Leagas Delaney plans to cut its ties with its parent, the Abbott
Mead Vickers group. It has hired a management consultant to value the
business in preparation for buy out.
Bruce Haines, Leagas Delaney’s chief executive, and Tim Delaney, a
founding partner and the creative director, are believed to have
discussed the buy out with Peter Mead, AMV’s group chairman, and Michael
Baulk, the chief executive.
The catalyst for the buy out was Leagas Delaney’s win of an
international project for Coca-Cola’s Fanta last October.
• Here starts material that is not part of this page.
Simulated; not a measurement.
{"formula": "C7H7NO4Se", "space_group": "P2_12_12_1", "property": "orbital make-up of the electronic states", "method": {"name": "r²SCAN+rVV10, with Löwdin's projections of the states", "program": "our DFT code", "known_error": "In our tests on 61 crystals, our DFT code and VASP agreed within 0.05 eV on a centre and 1 point on a share nine times in ten, but another choice of orbitals often changes a share by 10 to 60% of itself, and typically moves a centre by 0.1 eV, or by 0.3 for an early metal's d and 0.7 for a metal's p."}, "notes": ["Our DFT code projects the states on free atoms' orbitals, made orthogonal by Löwdin's method, and our own script averages over energy, so counts and shares are approximate.", "A shell's centre is the mean energy of the middle 80% of its filled states, over all its element's atoms, and its marks are the means around their 10% and 90% points. Its count includes its share of the bonds, so a formally empty shell has one too.", "Energies are from the valence-band top, and states are counted down to −12 eV. A shell may have gaps between its marks, so its centre is a mean and needn't be a level. Weight in a distant band can pull a mark far out, and the centre too.", "The shares of the highest filled and the lowest empty state are means over any states that are degenerate with them. Those within 0.3 eV can differ, since a flatter band nearby can outweigh that state.", "The rest of the states lies in shells that aren't named, such as most elements' outer s, or in no orbital, as between the atoms.", "These states are calculated without spin–orbit coupling, which would split Se 4p.", "The remaining notes are on the crystal's structure and ground state.", "In a crystal of molecules, the gap in r²SCAN+rVV10 was typically 35 to 45% narrower than by G₀W₀ in our tests."], "caution": "Some of these results are doubtful; see the notes after them.", "structure": {"cell": {"a": 4.841, "b": 9.572, "c": 17.025}, "sites": [["C", "4a", 0.0564, 0.1527, 0.3541], ["C", "4a", 0.0858, 0.4296, 0.4004], ["C", "4a", 0.1107, 0.891, 0.1541], ["C", "4a", 0.1285, 0.752, 0.1786], ["C", "4a", 0.1709, 0.2947, 0.7382], ["C", "4a", 0.2533, 0.1945, 0.4096], ["C", "4a", 0.2295, 0.6671, 0.932], ["H", "4a", 0.0131, 0.0998, 0.7635], ["H", "4a", 0.1006, 0.5125, 0.2067], ["H", "4a", 0.1258, 0.7414, 0.6848], ["H", "4a", 0.0748, 0.6346, 0.9742], ["H", "4a", 0.1081, 0.8841, 0.9331], ["H", "4a", 0.2077, 0.6762, 0.5541], ["H", "4a", 0.2513, 0.9698, 0.1767], ["O", "4a", 0.0527, 0.0187, 0.3329], ["O", "4a", 0.1212, 0.5924, 0.5283], ["O", "4a", 0.161, 0.4223, 0.7571], ["O", "4a", 0.1937, 0.1802, 0.0953], ["N", "4a", 0.005, 0.2039, 0.7733], ["Se", "4a", 0.1251, 0.6241, 0.4257]], "relaxed_in": "r²SCAN+rVV10", "starting_structure": "a measured one from the Crystallography Open Database"}, "values": {"filled_shells": {"C 2p": {"electrons_per_atom": 2.6, "centre_eV": -4.93, "lower_mark_eV": -9.6, "upper_mark_eV": -0.8}, "H 1s": {"electrons_per_atom": 0.5, "centre_eV": -6.65, "lower_mark_eV": -10.2, "upper_mark_eV": -3.5}, "O 2p": {"electrons_per_atom": 4.7, "centre_eV": -3.54, "lower_mark_eV": -7.5, "upper_mark_eV": -0.9}, "N 2p": {"electrons_per_atom": 4.1, "centre_eV": -5.51, "lower_mark_eV": -9.9, "upper_mark_eV": -1.1}, "Se 4p": {"electrons_per_atom": 2.5, "centre_eV": -4.84, "lower_mark_eV": -7.4, "upper_mark_eV": -1.5}}, "shares_within_0.3_eV_of_the_valence_band_top_percent": {"C 2p": 63, "O 2p": 28, "N 2p": 5, "Se 4p": 1, "the rest": 2}, "shares_within_0.3_eV_of_the_conduction_band_bottom_percent": {"C 2p": 77, "O 2p": 10, "N 2p": 7, "Se 4p": 1, "the rest": 5}, "shares_of_the_highest_filled_state_percent": {"C 2p": 68, "O 2p": 29, "N 2p": 1, "the rest": 2}, "shares_of_the_lowest_empty_state_percent": {"C 2p": 77, "O 2p": 10, "N 2p": 7, "Se 4p": 1, "the rest": 5}}, "ground_state": {"method": "r²SCAN+rVV10", "program": "our DFT code", "energy_above_hull_meV_per_atom": 258, "magnetic_order": "none"}, "notes_on_the_results": {"notes": ["What a shell has below the lowest energy that is counted, as in the 2s bands of N, O and F, is left out, so its count can be short. That limit may run through a band here, so the marks and centres of H 1s may depend on it."]}, "run_times": {"this_property": ["Our DFT code, r²SCAN+rVV10 single point with density of states (80 atoms, 45 k-points, 288-point k-mesh for the density of states): 17 min on 16 vCPUs (Intel Xeon)."]}}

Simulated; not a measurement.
{"formula": "Cs3LaF7", "space_group": "Cm", "property": "orbital make-up of the electronic states", "method": {"name": "r²SCAN, with Löwdin's projections of the states", "program": "our DFT code", "known_error": "In our tests on 61 crystals, our DFT code and VASP agreed within 0.05 eV on a centre and 1 point on a share nine times in ten, but another choice of orbitals often changes a share by 10 to 60% of itself, and typically moves a centre by 0.1 eV, or by 0.3 for an early metal's d and 0.7 for a metal's p."}, "notes": ["Our DFT code projects the states on free atoms' orbitals, made orthogonal by Löwdin's method, and our own script averages over energy, so counts and shares are approximate.", "A shell's centre is the mean energy of the middle 80% of its filled states, over all its element's atoms, and its marks are the means around their 10% and 90% points. Its count includes its share of the bonds, so a formally empty shell has one too.", "What a shell has below the lowest energy that is counted, as in the 2s bands of N, O and F, is left out, so its count can be short.", "Energies are from the valence-band top, and states are counted down to −12 eV, or −17 for Cs 5p. A shell may have gaps between its marks, so its centre is a mean and needn't be a level. Weight in a distant band can pull a mark far out, and the centre too.", "The shares of the highest filled and the lowest empty state are means over any states that are degenerate with them. Those within 0.3 eV can differ, since a flatter band nearby can outweigh that state.", "The rest of the states lies in shells that aren't named, such as most elements' outer s, or in no orbital, as between the atoms. Most metals' empty p shells aren't projected on, so their neighbours' counts and shares take in part of that weight.", "The empty d shell of Cs isn't projected on, so the other atoms' shares take in part of that weight.", "The d shell of La is wide enough to take in part of the neighbours' states, so its weight in the filled states can be too high.", "The f shell of La is empty in the free atom, so its count is mixed in from other states, and its weight in the filled states depends much on the projection.", "These states are calculated without spin–orbit coupling, which would split Cs 5p.", "The remaining notes are on the crystal's structure and ground state.", "Where the moments lie on non-metals, the gap in r²SCAN can be far narrower than a hybrid functional's.", "r²SCAN can choose the wrong magnetic order, or give one to a crystal that really has none."], "caution": "The crystal's structure or ground state is in some doubt; see the notes after the results.", "structure": {"cell": {"a": 9.859, "b": 9.025, "c": 7.627, "beta": 125.84}, "sites": [["Cs", "2a", 0, 0, 0], ["Cs", "4b", -0.014, 0.2749, 0.4499], ["La", "2a", 0.4816, 0, 0.9439], ["F", "2a", 0.2421, 0, 0.5582], ["F", "2a", 0.326, 0, 0.084], ["F", "2a", 0.6406, 0, 0.8092], ["F", "4b", 0.1327, 0.313, 0.191], ["F", "4b", 0.3527, 0.2256, 0.7237]], "relaxed_in": "r²SCAN", "starting_structure": "a calculated one from the Alexandria database"}, "values": {"filled_shells": {"Cs 5p": {"electrons_per_atom": 5.9, "centre_eV": -4.73, "lower_mark_eV": -5.1, "upper_mark_eV": -3.8}, "La 5d": {"electrons_per_atom": 0.9, "centre_eV": -1.41, "lower_mark_eV": -3.1, "upper_mark_eV": -0.7}, "La 4f": {"electrons_per_atom": 0.2, "centre_eV": -0.63, "lower_mark_eV": -1.8, "upper_mark_eV": -0.2}, "F 2p": {"electrons_per_atom": 5.6, "centre_eV": -0.94, "lower_mark_eV": -2.5, "upper_mark_eV": -0.3}}, "shares_within_0.3_eV_of_the_valence_band_top_percent": {"F 2p": 92, "La 4f": 1, "the rest": 7}, "shares_within_0.3_eV_of_the_conduction_band_bottom_percent": {"F 2p": 98, "the rest": 2}, "shares_of_the_highest_filled_state_percent": {"F 2p": 89, "La 4f": 1, "the rest": 10}, "shares_of_the_lowest_empty_state_percent": {"F 2p": 98, "the rest": 2}, "other_spins_edge_below_the_valence_band_top_eV": 0.01, "other_spins_edge_above_the_conduction_band_bottom_eV": 5.71, "top_and_bottom_have_opposite_spins": false}, "ground_state": {"method": "r²SCAN", "program": "our DFT code", "energy_above_hull_meV_per_atom": 72, "magnetic_order": "ferromagnetic", "kind_of_order_is_decided_in_this_method": false}, "notes_on_the_results": {"notes": ["The highest energy at which Cs 5p holds most of the states is −4.42 eV, and the next band begins 0.75 eV above that.", "The remaining notes are on the crystal's structure and ground state.", "The crystal's relaxation moved far from the starting structure.", "The magnetic order is undecided, since the lowest states are too close to rank with confidence."]}, "run_times": {"this_property": ["Our DFT code, r²SCAN single point with density of states (11 atoms, 5×5×5 k-mesh, 900-point k-mesh for the density of states, spin-polarised): 3.8 min on 16 vCPUs (Intel Xeon)."]}}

BBDO, which
owns 26 per cent of AMV, handles the Pepsi account worldwide and it was
unlikely the rival cola giants could be handled by two closely-related
However, both Haines and Delaney are known to have wanted to buy the
agency, once an independent shop, for some time and be more than just
salaried employees of AMV.
Leagas Delaney is understood to have hired a KPMG accountant to put a
price on the company, and a corporate lawyer. He is seeking backers to
finance the purchase.
It is unclear whether the agency will exist as a standalone shop or link
up with another network. Haines and Delaney are known to have had
conversations with two international agency networks, one of which is
thought to be WPP.
Leagas Delaney won a place on the coveted Coca-Cola roster in October
last year (Campaign, 25 October) after a pitch for Fanta against
Publicis and DMB&B. The agency’s first work for the soft drink is
expected to break later this month.
Leagas Delaney was launched in 1980 by Tim Delaney and Ron Leagas. The
agency opened its first overseas office last year in San Francisco.